Slowly but surely the ongoing festering extradition debacle between Australia and Hong Kong is gaining prominence. The Sydney Morning Herald reports that HK Chief Exec Tung Che-hwa is close to making a formal complaint to Prime Minister John Howard and contrasts Australia's obstructionism with an anti-corruption pact signed late last year.

The chief executive of the Chinese territory, Tung Chee-hwa, is believed to be moving closer to a direct protest to Howard over an unexpected Australian obstacle to a legal case regarded as important to clearing up Hong Kong's construction industry.

The obstacle appeared when the Federal Justice Minister, Chris Ellison, blocked the extradition of the two Australian executives wanted in Hong Kong to stand trial over alleged irregularities at the Tung Chung development. Despite the Australian courts having approved the extradition, Ellison has not explained the grounds for his decision...
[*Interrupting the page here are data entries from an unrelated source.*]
Computed values

- rhombohedral SrCu₂Si (R3̄m): r²SCAN, for the best-conducting or the mean polarisation energy of the lowest plasmon for the best-conducting or the mean polarisation 2.67 eV
- rhombohedral Na₂Ca₂N (R3̄m): optB86b-vdW net moment 0.0 μB per atom
- trigonal BaMgCdAs₂ (P3m1): r²SCAN volume 27 Å³ per atom
- La2O2Se (I4/mmm), temperature: 300: Boltzmann equation in PET-MAD, on a structure that the potential relaxed and DFT didn't mean lattice thermal conductivity at 300 K by the Boltzmann equation in a learned potential 8.81 W/(m K), lattice thermal conductivity in its best direction at 300 K by the Boltzmann equation in a learned potential 11.46 W/(m K), lattice thermal conductivity in its worst direction at 300 K by the Boltzmann equation in a learned potential 3.52 W/(m K), ratio of the best direction's lattice thermal conductivity to the worst's at 300 K by the Boltzmann equation in a learned potential 3.26, mean lattice thermal conductivity with one isotope of each element at 300 K by the Boltzmann equation in a learned potential 8.93 W/(m K), mean width of the phonons, as a share of their frequency, at 300 K by the Boltzmann equation in a learned potential 1.5 %
- SnTe (R3m): rev-vdW-DF2 energy of formation -0.3 eV per atom [experimental value: SnTe (Fm-3m): formation enthalpy -60.7 kJ/mol (298 K)]
- Li4(BH4)Cl3 (Cc): r²SCAN largest coupling of a longitudinal thickness vibration 4.4 %, largest longitudinal piezoelectric strain coefficient 18.2 pC/N, largest longitudinal piezoelectric stress coefficient 0.28 C/m², largest transverse coefficient e31,f of a clamped film 0.38 C/m², largest longitudinal piezoelectric voltage coefficient 281.0 mV m/N, largest harvesting figure e31,f²/ε 2.4 GPa
- Ba2NF (R-3m): r²SCAN electronic permittivity by r2SCAN 4.88
- hexagonal SrCu (P6₃/mmc): rev-vdW-DF2 energy of formation -0.1 eV per atom
- tetragonal Sr₂MgWO₆ (I4/m): a calculation of effective masses (r²SCAN on HSE06's structure, without spin-orbit coupling) mean hole mass 2.21 mₑ, density-of-states mass of the electrons 3.06 mₑ, electron mass in the lightest direction 0.91 mₑ, electron mass in the heaviest direction 1.69 mₑ, electrons' distance to the next band at their edge 1.06 eV, density-of-states mass of the holes 8.34 mₑ
- tetragonal ThSbAs (I4/mmm): r²SCAN+rVV10 net moment 0.0 μB per atom
- monoclinic Nd₂Ti₂O₇ (P2₁/c): r²SCAN static permittivity 54 [experimental value: Nd2Ti2O7 (P21): static permittivity 36 (ceramic, microwave)]
- orthorhombic BaHgS₂ (Pmc2₁): r²SCAN+rVV10 density 6.01 g/cm³, energy above competing phases -24 meV/atom, cohesive energy 3.68 eV/atom [experimental value: density 5.92 g/cm³ (measured density)]
- trigonal La₂NiAuSn₂ (P3m1), compare: mixture: BEEF-vdW formation energy in BEEF-vdW -0.685 eV per atom, spread of the formation energy over BEEF-vdW's ensemble 0.104 eV per atom, spread of the energy above the mixture of its competing phases 15 meV per atom, share of the ensemble in which it lies below the mixture of its competing phases 0.0 %
- cubic Sr₃PbSe₃S (Pm3̄m): HSE06 energy of formation -1.9 eV per atom
- SrAg4Sb2 (R-3m): HSE06 calculated band gap 0.0 eV
- B2S3 (P1), gap: G0W0, wavelength: 589, thickness: 500: r²SCAN with independent particles and G0W0's gap, at 589 nm refractive index at 589 nm, if that lies below the direct gap 2.11, birefringence at 589 nm, if that lies below the direct gap 0.606
- Cs2GeCl6 (Fm-3m): r²SCAN+rVV10 energy of formation -1.7 eV per atom [experimental value: formation enthalpy -1451 kJ/mol, or -1.671 eV/atom (single crystal, 298 K)]
- defect chalcopyrite HgGa₂S₄: r²SCAN+rVV10 net moment 0.0 μB per atom
- Ti2Ni2In (P4/mbm): r²SCAN+rVV10 density 7.47 g/cm³, energy above competing phases 5 meV/atom, cohesive energy 4.91 eV/atom, states at Fermi level 0.52 per eV per atom
- orthorhombic CaAl₂Se₄ (Cccm): r²SCAN density 3.83 g/cm³, energy above competing phases 6 meV/atom, cohesive energy 4.17 eV/atom
- Ag10Te4Br3 (Cmcm): r²SCAN net moment 0.0 μB per atom
- tetragonal BaZrSe₂ (P4/mmm): r²SCAN ratio of the second-greatest to the greatest of the three principal plasma energies 0.36, mean ε2 of the transitions between bands from 800 to 2500 nm 8.0, mean absorption of a small sphere in water from 700 to 1350 nm 8.6 μm² per μm³, mean absorption of a small sphere in water from 400 to 700 nm 12.9 μm² per μm³
- defect chalcopyrite CdGa₂S₄ (I4̄): HSE06 calculated least direct gap 3.30 eV [experimental value: smallest direct gap 3.25 eV (thiogallate, 300 K, forbidden transition, optical)]
- tetragonal ScTiIr₅P₂ (P4/mmm), wavelength: 450, thickness: 10: PBEsol, from the optical spectrum plasma energy of the free electrons 3.52 eV
- rhombohedral RbPS₃ (R3m): r²SCAN+rVV10 density 2.47 g/cm³, energy above competing phases 76 meV/atom, cohesive energy 3.47 eV/atom
- Rb(AsF3)(BF4) (P213), gap: HSE06, wavelength: 193, thickness: 500: an independent-particle absorption spectrum (r²SCAN, shifted to HSE06's gap) calculated height of the onset of absorption above the band gap 0.02 eV, refractive index at 193 nm 1.54, birefringence at 193 nm 0.000
- orthorhombic VIrGe (Pnma), no spin: r²SCAN energy of formation -0.3 eV per atom
- Cs2I5Br (Cm): a fit to the RPA's screening (on r²SCAN's bands) inverse range of the screening 1.11 Å⁻¹
- orthorhombic LiSbN₂ (Pmc2₁): r²SCAN+rVV10 volume 13 Å³ per atom
- hexagonal BaHSBr (P6₃mc): HSE06 calculated least direct gap 4.95 eV
- rhombohedral NaRhS₂ (R3̄m): HSE06 calculated band gap 2.1 eV
- tetragonal CsCd₂AsI₂ (P4̄m2): r²SCAN+rVV10 net moment 0.0 μB per atom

As a result, Australia's standing in the key Asia financial centre has been damaged, and the previously smooth-running extradition arrangements between the two legal jurisdictions have been put under strain. Given the potential for misuse of Hong Kong's open financial system and free trading port by money launderers and triads, this would be a major gap in Australia's legal armour...

Hong Kong law officials suspect Ellison's unexplained decision signals a wider interruption to a previously trouble-free extradition arrangement, and some have angrily suggested Hong Kong should go slow on Australian requests. "The initial reaction was if Australia can't be reasonable, why should we be reasonable?" one senior Hong Kong official said.

There have also been racial overtones, with some Hong Kong officials suggesting Ellison did not want to send white Australians back to face justice in an Asian court. "It has given Hong Kong people a very unfavourable impression of what Australian justice is about," Hong Kong's Secretary for Education, Li Kwok-cheung, said in Australia last week...

Hong Kong ministers and officials are increasingly riled that diplomatic protests, conveyed through the Australian Consulate-General, are not being acknowledged as such by either Ellison or the Foreign Minister, Alexander Downer, who continue to insist relations are not being damaged.

There's plenty more in the article. Read the whole thing. Australia is doing a fine job of disgracing itself in Hong Kong. Unless Minister Ellison comes up with a compelling reason for not extraditing these men it is going to cause even more significant damage to Australia.

Just imagine the uproar in Australia if the situation was reversed.